The Randolph woman told police the cash couldn't fit in her pocket, according to a police report. She was also charged with forging a vehicle registration sticker.

Police arrested a Randolph woman Monday who had nearly $800 in cash stuffed in her underwear, a bottle of Suboxone pills and a counterfeit vehicle inspection sticker, according to allegations in a Somerville police report.

According to the report, an officer patrolling the Home Depot parking lot at around 12:40 p.m. encountered a 2000 Ford Windstar van that, according to the Registry of Motor Vehicles, had failed its inspection, but the car had a seemingly valid inspection sticker on it.

When police pulled the van over, they noticed that the driver, Rowena Golay, 56, seemed nervous and her hand was shaking. When they planned to arrest her on a charge of having a forged RMV document, police asked the passenger, Justin White, 30, of Boston, if he could drive the van, but he said his license was suspended.

While conducting an inventory search of the van, police discovered a sandwich bag with the bottom corner cut, a tool drug dealers often use to package drugs, according to the report.

Police also found a prescription bottle in the passenger seat filled with five Suboxone pills, the report says.

White told police he bought the pills because it was "too hard to get a prescription for them," according to the report.

Before putting Golay in the transport wagon, police asked if she had anything else on her, and she said she had "around $600 in her underwear" because it "didn't fit in her pockets," the report says.

It turns out she had $798 stuffed in her underwear, folded into four separate stacks of bills, according to the report.

Golay was charged with drug possession with intent to distribute, conspiracy to violate drug laws and possession of a forged RMV document. White was charged with drug possession with intent to distribute and conspiracy to violate drug laws.

Please remember that allegations contained in police reports do not indicate a conviction.

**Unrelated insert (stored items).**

Calculated properties

Mg8Au6Al in R-3; r2SCAN; field gradient Vzz (Al): 3.50 ×10²¹ V/m²; field gradient's asymmetry (Al): 0.00; quadrupole coupling size (Al): 12.4 MHz; highest NQR line (Al): 3.73 MHz
Cl1 H1 Ra1 in P4/nmm; r2SCAN+rVV10; volume: 25 Å³ per atom
MgRhF6 (magnesium rhodium fluoride) in C2/m; r2SCAN+rVV10; mean Bader charge (Mg): 1.80 e; mean Bader charge (Rh): 2.05 e; mean Bader charge (F): -0.64 e
Sc2BiSb (scandium bismuth antimonide) in P63/mmc; r2SCAN+rVV10; shear modulus: 40.7 GPa; Young's modulus: 102 GPa; Poisson ratio: 0.25; density: 6.67 g/cm³; hydrostatic bulk modulus: 69.1 GPa; universal anisotropy index: 0.49
Au2 Gd1 O16 S4 in C2/m; r2SCAN; energy above hull: 0.0 meV/atom; cohesive energy: 4.39 eV/atom; density: 4.79 g/cm³; formation energy with spin-orbit coupling: -1.429 eV/atom
intermetallic Ba2Pt4AgZn3 in P-4m2; r2SCAN; absorption of a small sphere in water (400 to 700 nm): 19 μm²/μm³; absorption of a small sphere in water (700 to 1350 nm): 5.9 μm²/μm³
As3 Ga4 P1 in P-43m; r2SCAN; distance to the next valence band: 0.00 eV
C1 P2 Se3 Y6 in C2/m; r2SCAN; volume: 22 Å³ per atom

Tom M October 14, 2012 at 12:21 PM
Here's a suggestion. Any convicted drug offender must serve his/her time as country service in Libya. Drop them off in the middle of all the fighting and let them fend for themselves. Somthing like Castro did years ago when he free'd all his convicts and shipped them to America. Put the convicted on a "Do Not Enter" list until their sentence is served. Bet you will see drug crime come to a halt in the USA.